**Your assignment:**
Look through the records below for the line holding "When YSc2AlC (P4/mmm)". Write it out exactly, with each following line through the line holding "We ran SevenNet-0".

**The records:**
{"compound": "Ag2SnTe3", "space_group": "Cmc21", "system": "(100) surface, 13.5 Å film", "method": "HSE06", "nearest-neighbor distance averaged over all atoms [Å]": 2.748, "vertical distance between the film's topmost and bottommost nuclei [Å]": 11.62, "shortest interatomic distance [Å]": 2.713}
{"compound": "La6AgIn5", "space_group": "Cmmm", "system": "(100) surface, 8.2 Å film", "method": "r²SCAN", "nearest-neighbor distance averaged over all atoms [Å]": 3.325, "vertical distance between the film's topmost and bottommost nuclei [Å]": 5.884, "shortest interatomic distance [Å]": 3.115}
{"compound": "Nb2Mo (001) surface", "space_group": "I4/mmm, #139", "system": "19.4 Å film", "method": "r²SCAN", "nearest-neighbor distance averaged over all atoms [Å]": 2.755, "vertical distance between the film's topmost and bottommost nuclei [Å]": 17.80, "shortest interatomic distance [Å]": 2.706}
{"compound": "Fe2TlSe2 (100) surface", "space_group": "I4/mmm, #139", "system": "3.6 Å film", "method": "PBEsol", "nearest-neighbor distance averaged over all atoms [Å]": 2.499, "vertical distance between the film's topmost and bottommost nuclei [Å]": 2.082, "shortest interatomic distance [Å]": 2.297}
Calculated properties

Compound  Symmetry  Method  Tl 6s orbital occupancy per atom  Thallium 6s band centre (filled states only, valence band top at zero) [eV]  Tl 6p orbital occupancy per atom  Bi 6s orbital occupancy per atom  Bismuth 6s band centre (filled states only, valence band top at zero) [eV]  Bi 6p orbital occupancy per atom
TlBi2Br7  P-1  r²SCAN+rVV10  2.0  -3.22  0.8  2.0  -9.46  2.0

## YCuSn in P4/nmm
HISS+SOC results
volume: 22.0 Å³ per atom

## MgCu6In in P-6m2
PET-OMAD-S (machine-learned potential) results
volume: 13.3 Å³ per atom

## GaPSSe3 in P1, (001)-plane biaxial strain: +1%
DFT-PBEsol results
volume: 24.8 Å³ per atom

## RhCu2Al4 in I4/mmm
DFT-r2SCAN results
volume: 14.4 Å³ per atom

## LaCu2Ga3 in P6/mmm, (10-10)-plane biaxial strain: -1.6%
DFT-HSE06 results
volume: 17.3 Å³ per atom

## HfZrSe2Te2 in Pm
optB88-vdW results
volume: 28.8 Å³ per atom

## CoNiCuAl3 in Amm2
SG4 results
volume: 12.3 Å³ per atom

## Sc2SeI4 in I4/mmm
PET-OMAD-S (machine-learned potential) results
volume: 28.9 Å³ per atom

## BeHgCdSe3 in Imm2
SevenNet-0 (machine-learned potential) results
volume: 25.3 Å³ per atom

## AlB2N3 in Imm2, external pressure of 4 GPa
DFT-PBEsol results
volume: 7.2 Å³ per atom

## lithium orthoniobate in I4/mmm, (110)-plane biaxial strain: -1.5%
DFT-HSE06 results
volume: 8.7 Å³ per atom
observed: unstrained Li3NbO4 (C2/m): volume = 9.48 Å³/atom (300 K, diffraction)

## GaAl3Sb4 in Pmm2
DFT-r2SCAN results
volume: 29.3 Å³ per atom

## Ag2CuTaTe4 in P-42m, at 1.5 GPa
SevenNet-l3i5 (machine-learned potential) results
volume: 30.0 Å³ per atom

## NiPdZn2As2 in P-4m2, -1.5% uniaxial strain along [100]
PET-OMat-S (machine-learned potential) results
volume: 16.5 Å³ per atom

## Sr2AgCd in Amm2
DFT-PBEsol results
volume: 32.2 Å³ per atom

## In3AlAs2SbP in Cm
mBEEF results
volume: 27.8 Å³ per atom

## TaNbMo8 in Cmmm
DFT-PBEsol results
remark: doubtful: it relaxed to a cell whose proportions differ from the given one's by over 8%
volume: 15.7 Å³ per atom

## ReMoS3Te in P3m1
r²SCAN+D3(BJ) results
volume: 19.1 Å³ per atom

## lithium tetrachlorozincate in P-42m
vdW-DF-cx results
volume: 23.2 Å³ per atom
observed: Li2ZnCl4 (Fd-3m): volume = 19.77 Å³/atom (diffraction)

## Au2AgGa in P4/mmm
DFT-PBEsol results
volume: 16.9 Å³ per atom

## Be4SeO7 in F-43m
PET-OMat-S+D3(BJ) (machine-learned potential) results
volume: 8.6 Å³ per atom

## YZrAl in P4/nmm
OFR2 results
volume: 24.4 Å³ per atom

## Cu3NbS2Te2 in Cmm2
DFT-PBEsol results
volume: 22.5 Å³ per atom

## Cd2STe in I-42d
DFT-HSE06 results
volume: 30.0 Å³ per atom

DFT results

SrCdAsF (P4/nmm) / SevenNet-l3i5 (machine-learned potential) / elastic modulus C44: 18.32 GPa
Zn5HgSe2Te4 (P3m1) / Stillinger-Weber (force field) / elastic modulus C44: 22.73 GPa / Poisson's ratio (Hill): 0.330 / v_L (polycrystal): 3.928 km/s / transverse sound velocity v_t of the polycrystalline aggregate: 1.979 km/s / Debye temperature derived from elastic moduli: 219.8 K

Computed values

Q: What does r2SCAN meta-GGA give for rhombohedral AlIn2YO6 (R3) (+0.8% uniaxial strain along [0001])?
A: The calculated band gap is 2.97 eV.

Task: estimate the mBJ result for rhombohedral Al8P4Sb3As (R3m).
Answer: calculated band gap 1.22 eV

Crystal, Space group, Method, Remark, Result
Sc7IrMo8O32, C2/m, r2SCAN+U, with a line 84% as strong at 500 cm⁻¹, strongest IR peak position 289 cm⁻¹
FeGe₁₆O₄₈PSi₆, "P1, #1", DFT (r2SCAN), -, strongest IR peak position 882 cm⁻¹; I_IR of the most intense line 3095 km/mol per formula unit; total IR intensity per unit volume 52.23 km/mol per Å³; fraction of the total IR intensity in the strongest line 6 %; highest zone-centre vibrational wavenumber excluding the longitudinal-optical (LO) shift 1134 cm⁻¹
NiO₇TcV, "R-3, #148", r2SCAN+U+rVV10, -, strongest IR peak position 694 cm⁻¹; I_IR of the most intense line 2981 km/mol per formula unit; total IR intensity per unit volume 66.37 km/mol per Å³; fraction of the total IR intensity in the strongest line 37 %; highest zone-centre vibrational wavenumber excluding the longitudinal-optical (LO) shift 1007 cm⁻¹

Simulation summary

low-density non-crystalline InGaZnO₄ (mass density 5.53 g/cm³), 96 O atoms, defect-free, quenched sample 5
functional: r2SCAN
remark: not checked against measurements; a learned potential made the glass
one-sigma scatter of initial-state 1s BE shifts among O atoms: 0.41 eV
lowest initial-state O 1s core-level shift (CLS) with respect to the mean binding energy: -0.94 eV
initial-state E_B,max − ⟨E_B⟩ for the O 1s level of these atoms: 0.98 eV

Calculated properties

[DFT-r2SCAN] GaPt6Cr (space group P4/mmm), Mn replacing Ga (Mn_Ga), 1-in-4 replacement: substitutional energy = -0.3 eV
[DFT-HSE06] MgZn2P2, (11-20) film, about 8 Å thick (on the ordered crystal's own axes), with Cd for the outermost Zn: VBM depth below vacuum = 4.6 eV
[DFT-HSE06] IrBa6O2(010) slab (space group C2/m), 4.4 Å thin film: DOS near EF (about ±0.2 eV) = 0.596 states/eV per atom
[r2SCAN+D3(BJ)] Sn4HfS6Se4 (space group P3m1): cell length a = 3.712 Å, cell parameter along the c axis = 30.23 Å
[DFT-HSE06] ordered BiSbS1.5Se1.5, sheet (remark: doubtful): conduction band minimum below the vacuum level = 4.4 eV
[EAM (force field)] TaTi8 (space group I4/mmm) (remark: without LO-TO splitting): top zone-centre optical mode = 244 cm-1
[DFT (LDA)] Ca3SeC3 (space group P-6m2), (11-20) surface, 10.1 Å film (remark: doubtful: it includes the strain energy of another functional's geometry): surface formation energy = 1.0 J/m2
[v2-sregTM] AlB2-type TaB2(10-11) slab, 12.4 Å thin film: DOS near EF (about ±0.2 eV) = 0.229 states/eV per atom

compound & space group & system & functional & remark & result & experiment \\
\hline
Fe₂Si₃ & P-4c2, #116 & uniaxial strain ∥ [100]: -0.75% & PET-OMAD-S (machine-learned potential) & - & energy difference ΔE with respect to the unstrained lattice -1.070 meV/atom; stress along the uniaxial loading direction (positive for tension) -1.041 GPa & - \\
Sr2ScReO6 & Fm-3m & +2.25% biaxial strain in the (001) plane, other dimensions held & r²SCAN & doubtful & net spin moment 0.20 μB/atom & - \\
SbVSe₄ & P-6m2, #187 & alternating spin-up and spin-down (10-10) planes & PBE+D3(BJ) & - & volume per atom 22.0 A^3/atom & - \\
Mo3P & I-42m & -1.6% uniaxial strain along [100] & GGA-PBEsol & - & volume per atom 14.2 A^3/atom & unstrained Mo3P (I-42m): volume = 14.46 Å³/atom (173 K, diffraction) \\
Ga₂AlSb₃ & P3m1, #156 & - & PET-MAD-S 1.6+D3(BJ) (machine-learned potential) & - & volume per atom 28.6 A^3/atom & - \\
ordered GeS₁.₂₅Se₀.₇₅ & - & two-dimensional structure & HSE & doubtful: the step to a band edge, which was taken from another method's bands, may not hold here & calculated lowest direct bandgap 0.643 eV & - \\
BaZn₂ & Imma, #74 & -3% (001) biaxial strain & GGA-PBE & - & volume per atom 28.2 A^3/atom & - \\
ordered Cd₀.₅Zn₀.₅S & P-4m2, #115 & - & GGA-PBEsol & - & formation enthalpy -0.73 eV/atom & - \\
Cr₂Ir₃Cu₃ & P-4m2, #115 & pressurized to 15 GPa & GGA-PBEsol & - & calculated band gap Eg 0.00 eV & - \\
ordered Cd₀.₅Hg₀.₅Br₂ & P-4m2, #115 & -0.75% (001) biaxial strain & DFT-LDA & - & energy difference ΔE with respect to the unstrained lattice 0.214 meV/atom; half-trace of the in-plane stress tensor (compression negative) -0.137 GPa & - \\
KLaZr2O6 & Pmm2 & - & GGA-PBEsol & - & volume per atom 14.0 A^3/atom & - \\
Ni₃Cu₃Sn₂ & Pm, #6 & uniaxial strain ∥ [001]: +1.5% & GGA-PBEsol & - & lattice constant a 5.269 Å; unit-cell edge length b 4.230 Å; cell length c 5.401 Å; mass per unit volume 9.568 g/cm^3; average nearest-neighbor distance ⟨dNN⟩ 2.543 Å; shortest center-to-vertex distance in the Ni coordination polyhedron 2.533 Å & - \\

Simulation summary

LAK run on TaMoC2 in P4/mmm (remark: doubtful) finished: energy of mixing from TaC and MoC in the Fm-3m structure = -4.107 meV/atom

{"formula": "OH-terminated amorphous SiO₂ (4.1 OH nm⁻²)", "case": "reaction Ru(tmm)(CO)3 → Ru(tmm)(CO)2* + CO (Ru(tmm)(CO)3 = tricarbonyl(trimethylenemethane)ruthenium) at a full inhibitor layer of methanesulfonic acid (bound by MeSO3H + OH* → CH3SO3* + H2O; 3.4 per nm²), less one molecule per cell,, 1.45 nm² supercell", "xc": "optB88-vdW//r2SCAN+rVV10", "remark": "not checked against measurements; one patch of a glass that a learned potential made; the slab has a lower form", "transition-state energy relative to the separated reactants [eV]": 0.82, "activation energy from the adsorbed state [eV]": 1.88, "transition-state energy difference between the inhibited and uninhibited surfaces (inhibited − uninhibited, each at its best site) [eV]": 0.11}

At the PET-OMAD-S+D3(BJ) (machine-learned potential) level, Mg3Hg3Se4Te2 (P3m1) shows a bulk elastic modulus of 47 GPa.
According to PET-OMAD-S (machine-learned potential), an atomically thin sheet of ZnCl2 (strained +0.75% along both in-plane axes) (remark: without LO-TO splitting) has a maximum zone-center phonon frequency (no LO-TO splitting) of 263 cm^-1.
At the PET-OMat-S (machine-learned potential) level, Mo2Ta2ZrC5 (C2/m, monoclinic) (+1% (100) biaxial strain) shows an E_strain of 3.970 meV atom⁻¹ and an average in-plane stress (tensile positive) of 5.498 GPa.
According to RPA@r2SCAN, PdCoAs (F-43m, cubic) has an E − E(P4/nmm) of 215.9 meV atom⁻¹.
According to HSE, Pb3SnSeTe2S (Pmm2) (+0.8% biaxial strain in the (001) plane) has a calculated band-gap energy of 0.49 eV.
At the HSE level, SnTi3 (Pm-3m, cubic) (+1.2% (110) biaxial strain) shows a calculated band-gap energy of 0.00 eV.
At the LDA level, URuGa5 (P4/mmm) (remark: not the ground state; doubtful) shows a maximum spin magnetic moment on a single atom of 0.712 Bohr magnetons.
According to HSE, GaSrSiH (P3m1, trigonal) (-1.2% (10-10) biaxial strain) has a CBM effective mass of 0.27 mₑ.
According to r²SCAN, Cd2Mg2S3Se (Pmm2, orthorhombic) has an E_f of -1.19 eV per atom.
According to r2SCANh, AlNaSiO4 (I-4, tetragonal) (I-4 ordering, 33% unlike pairs) (remark: doubtful: it includes the strain energy of another functional's geometry) has a total energy with respect to the I-4 configuration with 100% unlike-atom pairs of 93.53 meV atom⁻¹.
At the r²SCAN level, IrCsF6 (R-3m, rhombohedral) shows a net magnetic moment μ of 0.25 μ_B/atom.
At the LDA level, Ni3InSn3 (Cm) shows a DOS near EF (about ±0.2 eV) of 0.484 states/eV per atom.
At the LDA level, alpha-CF4 (C2/c, monoclinic) (remark: doubtful: it includes the strain energy of another functional's geometry) shows an E_f of -2.03 eV per atom.
According to r²SCAN, SnFeRuZr (F-43m, cubic) has a Voigt–Reuss–Hill shear modulus of 110.1 GPa, a VRH Young's modulus of 278.1 GPa, a c11 of 342.1 GPa, a c12 of 122.4 GPa and a c44 of 110.2 GPa.
According to r²SCAN, Mn2Li5Ga (Pbam) has a volume per atom of 16.6 Å³ per atom.
According to LDA, CoW4Ta5 (P4/mmm, tetragonal) has a DOS near EF (about ±0.2 eV) of 0.676 states/eV per atom.
According to PBEsol+SOC, Mn2Ti2CSi2 (I4/mmm) (on the lattice of Mn2Zr2CSi2) has a DOS near EF (about ±0.2 eV) of 0.780 states/eV per atom, a maximum spin magnetic moment on a single atom of 1.091 Bohr magnetons and a largest orbital moment magnitude on any atom of 0.014 Bohr magnetons.
According to B3LYP, Be2Mg3Se2Te3 (R3m) (+1% biaxial strain in the (0001) plane) has a calculated smallest valence-to-conduction band gap at the same k-point of 2.793 eV.
At the BEEF-vdW level, InCu3 (Pmmn, orthorhombic) shows a calculated band-gap energy of 0.00 eV.
At the r2SCAN-L level, Al2PdFe (P4/mmm, tetragonal) (in the unit cell of FeNiAl2) shows a DOS near EF (about ±0.2 eV) of 0.217 states/eV per atom and an average electron speed at the Fermi level of 6.051 10⁵ m/s.
According to HSE, Ag2LiPd4 (Immm, orthorhombic) has a calculated band-gap energy of 0.00 eV.
According to r²SCAN, In2YNaBr6 (R3, rhombohedral) (remark: without LO-TO splitting) has a maximum zone-center phonon frequency (no LO-TO splitting) of 188 cm^-1.
According to r²SCAN, YFe2Al2 (I4/mmm) (no spin) has a volume per atom of 16.0 Å³ per atom.
According to GGA-PBEsol, NaScAs2O7 (C2) (+2% biaxial strain in the (001) plane) has a volume per atom of 13.5 Å³ per atom.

DFT results

Task: estimate the DFT-r2SCAN result for UPdSb (P63mc).
Answer: formation energy -0.8 eV/atom

Q: What does DFT-PBE give for BePrSi (P63/mmc)?
A: The shear modulus is 73 GPa and the Young's modulus is 171 GPa.

Task: estimate the r2SCAN+rVV10 result for MnRb4SeCl4 (P3m1).
Answer: magnetic moment 0.0 μB/atom

Task: estimate the DFT-r2SCAN result for Rh2KAsTe (P4/nmm).
Answer: volume 23 Å³/atom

Simulation summary

## triclinic Sn3Ge4Si5 (P1)
PBEsol results
mean density of states in a window of roughly ±0.4 eV centred on EF: 0.119 states/eV per atom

BaPt2Sb2 (space group #12), neutral platinum monovacancy (V_Pt) (next to 1 Pt and 4 Sb), 40-atom cell / r2SCAN+SOC / density of states N(E) averaged over approximately E_F ± 0.4 eV: 0.467 states/eV per atom
AgAu3 (space group #194) / r2SCAN (remark: doubtful) / density of states N(E) averaged over approximately E_F ± 0.4 eV: 0.223 states/eV per atom
AgAl3Cu3 (space group #160) / r2SCAN+SOC / density of states N(E) averaged over approximately E_F ± 0.4 eV: 0.275 states/eV per atom
AlCu3Pt4 (space group #12), gold substitutional on platinum (Au_Pt), 1 in 16 / r2SCAN / density of states N(E) averaged over approximately E_F ± 0.4 eV: 0.381 states/eV per atom
CMo2Si2Y (space group #123), germanium substitutional on silicon (Ge_Si), 1 in 16 / SG4 / density of states N(E) averaged over approximately E_F ± 0.4 eV: 0.546 states/eV per atom
Al3AuGe2Y3 (space group #157), hafnium substitutional on yttrium (Hf_Y), 1 in 9 / optB88-vdW / density of states N(E) averaged over approximately E_F ± 0.4 eV: 0.466 states/eV per atom
BaNb7O9 (space group #123), chlorine substitutional on oxygen (Cl_O) (site 1 of 4), 1 in 18 / PBEsol / density of states N(E) averaged over approximately E_F ± 0.4 eV: 0.289 states/eV per atom
AuCu5Sn6 (space group #148), arsenic substitutional on tin (As_Sn), 1 in 12 / r2SCAN / density of states N(E) averaged over approximately E_F ± 0.4 eV: 0.332 states/eV per atom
First-principles data

When SrAu2Zn2 (P4/nmm) is calculated with PBEsol, the B0 is 75 GPa.
We ran r2SCAN on Z-phase TaCrN (P4/nmm) and found that its B0 is 320 GPa.
We ran PET-OMat-S (machine-learned potential) on HfTa2VC3 (R3m) and found that its B0 is 231 GPa.
When YSc2AlC (P4/mmm) is calculated with HSE06, the B0 is 99 GPa.
When C7H3F2As (P21/m) is calculated with rVV10, the B0 is 10 GPa.
We ran PET-OMat-S (machine-learned potential) on CdSnAsP (Ama2) (C2-ordered, unlike-pair fraction 58%) and found that its B0 is 49 GPa.
When WC2 (R-3m) is calculated with HSE06, the B0 is 416 GPa.
When CoAlY (Pnma) is calculated with PET-OMat-S (machine-learned potential), the B0 is 91 GPa.
We ran SevenNet-0 (machine-learned potential) on HgCd5Se3Te3 (Pm) and found that its B0 is 37 GPa.
We ran rVV10 on HfZr2SnTe8 (P2/m) and found that its B0 is 29 GPa.
When LiCd2GaSe4 (I-4) is calculated with PBEsol, the B0 is 45 GPa.
When IrCu4Al5 (P4/mmm) is calculated with PET-OMat-S (machine-learned potential) (remark: doubtful: it relaxed to a cell whose proportions differ from the given one's by over 8%), the B0 is 135 GPa.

## SrAlB$_3$O$_6$F$_2$ [P2$_1$/c]
r²SCAN results
electron occupation of the 2p subshell per fluorine atom: 5.7
band center ε_2p − E$_{VBM}$ of occupied F states: -2.33 eV

## TaRh4Pt2 [P1]
r²SCAN results
average Bader charge of Ta: 1.71 e
average Bader charge of Rh: -0.15 e
average Bader charge of Pt: -0.56 e

## Gd$_2$IrPb [P4/mmm]
r²SCAN results
distance between the nearest gadolinium and iridium atoms: 2.98 angstrom
Pb–Pb nearest-neighbor distance: 3.43 angstrom

## Y$_3$Ag$_4$InS$_8$ [R-3m]
r2SCAN+rVV10 results
mean atomic volume: 20.8 Å^3/atom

{"compound": "MoSSe", "space_group": "P63mc", "method": "vdW-DF-cx", "remark": "doubtful: it includes the strain energy of another functional's geometry", "energy relative to the P3m1 ordering [meV per atom]": -3.654}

**Task answer:**
When YSc2AlC (P4/mmm) is calculated with HSE06, the B0 is 99 GPa.
When C7H3F2As (P21/m) is calculated with rVV10, the B0 is 10 GPa.
We ran PET-OMat-S (machine-learned potential) on CdSnAsP (Ama2) (C2-ordered, unlike-pair fraction 58%) and found that its B0 is 49 GPa.
When WC2 (R-3m) is calculated with HSE06, the B0 is 416 GPa.
When CoAlY (Pnma) is calculated with PET-OMat-S (machine-learned potential), the B0 is 91 GPa.
We ran SevenNet-0 (machine-learned potential) on HgCd5Se3Te3 (Pm) and found that its B0 is 37 GPa.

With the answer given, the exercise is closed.